The big question, when it comes to SEO, is ‘how much money should I spend on my campaign?’
and, honestly, there is no easy answer. In SEO, as in marketing in general, there is no set formula for determining budget. Sadly, this is one of the main reasons why the profession gives rise to so many con artists, who ultimately give the rest of us a bad name. With that in mind, I’d advise you to work with a company you trust, with a proven track record and some happy customers.
My advice for working out your SEO spend is that it is worth investing in some upfront planning that will allow you to estimate your return on investment (ROI) as accurately as possible from the outset. Any good SEO company will advise you of the same. Incidentally, I would give exactly the same advice if we were talking about offline marketing as well (an area in which I have some experience). So many companies with lower budgets see planning as a waste of money because the chunk of the budget allocated to planning is not being spent towards directly generating business. They want to begin to see results on day 1. Who doesn’t? But if you want to create and sustain a successfully business generating campaign you need to plan it.
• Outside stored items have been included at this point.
Computed values

RbNa2Fe2F7 (space group I4/mmm) / PBE+U / maximum spin magnetic moment on a single atom: 3.760 Bohr magnetons
orthorhombic LaScO3 (space group Pnma, #62) / revTPSS (remark: doubtful: it includes the strain energy of another functional's geometry) / formation enthalpy: -3.57 eV/atom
DFT results

GdLiOS [P4/nmm], +0.5% isotropic strain within the (001) plane by DFT (PBE) -> maximum site-projected spin moment 6.771 μB, strain energy 0.317 meV atom⁻¹, avg. in-plane stress (+ = tension) 0.824 GPa
GeSn2Te3 [P-3m1] by DFT (PBE) -> heat of formation -0.2 eV per atom
ordered In0.5Al0.5P0.5Sb0.5 [Pmm2] by PBE+D3(BJ) -> calculated band gap Eg 0.2 eV
O2Ti (anatase), -2.4% isotropic strain within the (001) plane by Buckingham (force field) -> mean atomic volume 11 A^3/atom; vs experiment: unstrained O2Ti (I41/amd): volume 11.35 Å³/atom (298 K, diffraction)
F10FeGa2Mn [C2/m], -1.5% isotropic strain within the (001) plane by DFT (PBE) -> maximum site-projected spin moment 4.072 μB, avg. in-plane stress (+ = tension) -1.738 GPa
ordered Ga0.625Al0.375Se0.75S0.25 [P3m1], +2% isotropic strain within the (0001) plane by SevenNet-0+D3(BJ) (machine-learned potential) -> strain energy 5.517 meV atom⁻¹, avg. in-plane stress (+ = tension) 1.815 GPa
O6TiV3 [R3m] by DFT (PBE) -> mean atomic volume 20 A^3/atom
Au2Be [I4/mmm] by DFT (PBEsol) -> mean atomic volume 14 A^3/atom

Simulation summary

Au₄Ca₂GaGe₃ in P4̄m2 / r2SCAN / atomic volume: 20.4 Å³ per atom
CsNa2As in Fm-3m / r²SCAN0 / atomic volume: 28.1 Å³ per atom
AlCdSbTe in R3m / LDA / atomic volume: 30.5 Å³ per atom
Co₃Fe₂Ni₂ in Imm2, at 15 GPa / PBEsol / atomic volume: 9.8 Å³ per atom
Cs₂F₅NbORb in I4mm / LDA / atomic volume: 19.1 Å³ per atom
LaO₆Rh₂ in P3̄1m, -1.2% biaxial strain in the (10-10) plane / r2SCAN / atomic volume: 13.2 Å³ per atom
GaTi₅ in Cmmm / r2SCAN / atomic volume: 16.6 Å³ per atom
Hf₂PPd in Cmcm / SevenNet-l3i5 (machine-learned potential) / atomic volume: 18.4 Å³ per atom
DFT results

1. (1 0 0) monoclinic NiPdF8 surface in No. 5, no spin: r2SCAN+rVV10 surface formation energy 0.65 J/m^2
Calculated properties

Formula	Symmetry	Theory	Result
TaWC	P3m1, #156	PBEsol	calculated band gap 0.0 eV
In2GaN3	Immm, #71	PET-OMat-S+D3(BJ) (machine-learned potential)	lowest optical phonon at the zone centre (negative if imaginary) -144.4 cm⁻¹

Q: What does HSE06@PBE give for GaAl3As4 [Amm2] ((100) biaxial strain, ε = +1.2%)?
A: The calculated direct band gap is 1.724 eV.
In the lab, unstrained Ga0.25Al0.75As (alloy, F-43m) shows a smallest direct gap of 2.42 eV (300 K, Schottky barrier photoresponse).

Task: estimate the r2SCAN result for FePS3 [C2/m] ((001) biaxial strain, ε = -1.2%) (remark: not the ground state).
Answer: net spin moment 0.0 μB/atom

Q: What does PBE+U give for NiGa2O4 [R3m]?
A: The net spin moment is 0.0 μB/atom.

Q: What does r2SCAN give for In2GaAlO6 [Cm] (-3.6% biaxial strain in the (100) plane, other dimensions held)?
A: The me* is 0.28 m₀.

Q: What does PBE give for MnFeCoSn [F-43m]?
A: The calculated VBM–CBM gap is 0.0 eV.

Task: estimate the RPBE result for AuScO2 [P63/mmc] (+3% biaxial strain in the (0001) plane).
Answer: calculated VBM–CBM gap 2.1 eV

Task: estimate the MACE-MPA-0 (machine-learned potential) result for Hf4AgZnAl6 [C2/m].
Answer: average volume per atom 17 Å³/atom

Task: estimate the PBE result for HfZrO4 [I-4m2].
Answer: average volume per atom 14 Å³/atom

Q: What does PBEsol give for TaAl [C2/m]?
A: The mean distance between the tantalum site and the 12 closest atoms is 2.868 Å.

Q: What does PBE give for K2MnPI [Ima2] ((100) biaxial strain, ε = +1%) (remark: not the ground state)?
A: The maximum local spin moment is 3.967 Bohr magnetons, the E_strained − E_unstrained is 0.702 meV/atom and the mean in-plane stress (negative in compression) is 0.318 GPa.

Q: What does PBEsol give for beta-MoSi2 [P6222] ((0001) biaxial strain, ε = +2.4%)?
A: The average volume per atom is 14 Å³/atom.
Measurements on unstrained MoSi2 (I4/mmm) find a volume of 13.42 Å³/atom (diffraction).

Task: estimate the AM05 result for CuAlTe2 [P3m1] (-3% biaxial strain in the (0001) plane) (remark: without LO-TO splitting).
Answer: highest-frequency Γ mode without LO–TO splitting 354 cm^-1

Q: What does BLYP give for HfTi2Mo3N6 [P3m1]?
A: The electronic density of states near the Fermi level (within about 0.4 eV) is 0.537 states/eV per atom.

Task: estimate the PBE result for Cs4HgCdTe2 [R-3m].
Answer: a-axis length 6.459 Å, c 31.64 Å, density 4.794 g/cm^3, nearest-neighbor distance averaged over all atoms 3.947 Å, shortest Hg–neighbor distance in the first coordination shell 3.943 Å and first-shell Hg bond distance (max.) 3.951 Å

Task: estimate the PBEsol result for Na2H2OTe [Pm] (-1% uniaxial strain along [010]).
Answer: first-shell Na bond distance (max.) 2.636 Å and average Poisson strain 0.197 %

Task: estimate the PBEsol result for HfZrNi6 [P-6m2] (remark: doubtful: it includes the strain energy of another functional's geometry).
Answer: formation energy -0.5 eV/atom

First-principles data

Calculations on the initial uptake of bis(cyclopentadienyl)dihydridomolybdenum after the inhibitor acetylacetone (enol) (100 Pa; a full layer wherever it stays) on TiN(100) (bare) versus OH-terminated a-SiO2 at 4.1 per nm² (10 Pa precursor partial pressure) with transition-state theory on r²SCAN+rVV10 (no better than guessing on published processes) (remark: this method missed its lab check on sticking probabilities; first steps on ideal surfaces, not a film's selectivity; one patch of a glass that a learned potential made; the limits are for a further step that takes 1 s or no time; the slab has a lower form; this approach missed its lab check on selectivity; uptake on SiO2 may be too high; uptake on TiN(100) may be too low) yield a lower-bound log₁₀ uptake-rate ratio, TiN(100)/SiO2, at 150 °C of -60.1, a lower-bound log₁₀ uptake-rate ratio, TiN(100)/SiO2, at 250 °C of -44.8, a log10 of the TiN(100)/SiO2 uptake rate ratio, upper limit, at 150 °C of -52.6 and a log10 of the TiN(100)/SiO2 uptake rate ratio, upper limit, at 250 °C of -42.6.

First-principles data

DFT-LDA gives MnFe (P4/mmm) (remark: doubtful: it includes the strain energy of another functional's geometry) an energy per atom referenced to the CuPt-type structure of -17.52 meV atom⁻¹.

Calculations on AlHI adsorbed on Al/Ir-terminated IrAl(110) with rev-vdW-DF2 (remark: a bond is so stretched that an adsorbate may be little more than its pieces; some starts fell apart, so it may be short-lived) yield a nearest-neighbour Al_ads–Ir_surf distance of 2.38 Å, a shortest bond between an Al atom of the adsorbate and an Al atom of the surface of 2.92 Å, a nearest-neighbour H_ads–Ir_surf distance of 1.64 Å and an Al–I bond distance in the adsorbate of 2.47 Å.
hafnium at an interstitial site near the junction of monoclinic-phase HfO₂(001) and amorphous SiO₂, 1.1 Å deep in the amorphous SiO₂ measured from interface #2, number of O bonds 5 for charge +4 e and 6 for charge -2 e; TASK (remark: one site in one model; includes a wider rearrangement of the stack; the defect moves or rebonds away from this site; not converged with the cell's size; the same calculation in HSE06 missed its lab check); effective correlation energy U (charge +3) -1.80 eV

You wouldn’t ask a builder to start work on your extension before he’d made his plans would you? You find a good builder and you invest in plans, then building work for a quality, long lasting structure. Apply the same principals to your SEO.
‘I have £X per month to spend, what can you do for that?’
This is not an uncommon statement and is often heard from small business owners seeking SEO services. It seems perfectly reasonable doesn’t it? If they run a van hire company, for example, they will know that a customer with £X amount gets 2 vans per month, while a company with £Y gets 3. However, we don’t have a van to give you; the only thing that makes SEO tangible is the results it generates.
You may have identified 5 sets of keywords and know which, owing to budget limitations, you want your site optimised for. This is probably based on the amount of traffic you think each keyword can generate (which, in itself is likely to be something of an assumption unless you have run prior campaigns) but generating ROI is very different to generating traffic; a million clicks and no sales is worth zero. There is a great post by Rishil on SEOmoz that explains how to work out SEO ROI, so I won’t go into more detail about that here but I’d urge you to have a read of that.
As is mentioned in the SEOmoz post referenced above, there is no set way to determine ROI. The results of prior campaigns are a good indicator and, where there have been no prior campaigns, paying for an initial Adwords campaign is a great way to pit keywords against each other to measure success – of course this has the added advantage of (hopefully) generating hits from day 1. The more keywords, the more complex (obviously) but time spent planning and working out/testing the long tail is usually the surest way to maximise the results of your spend.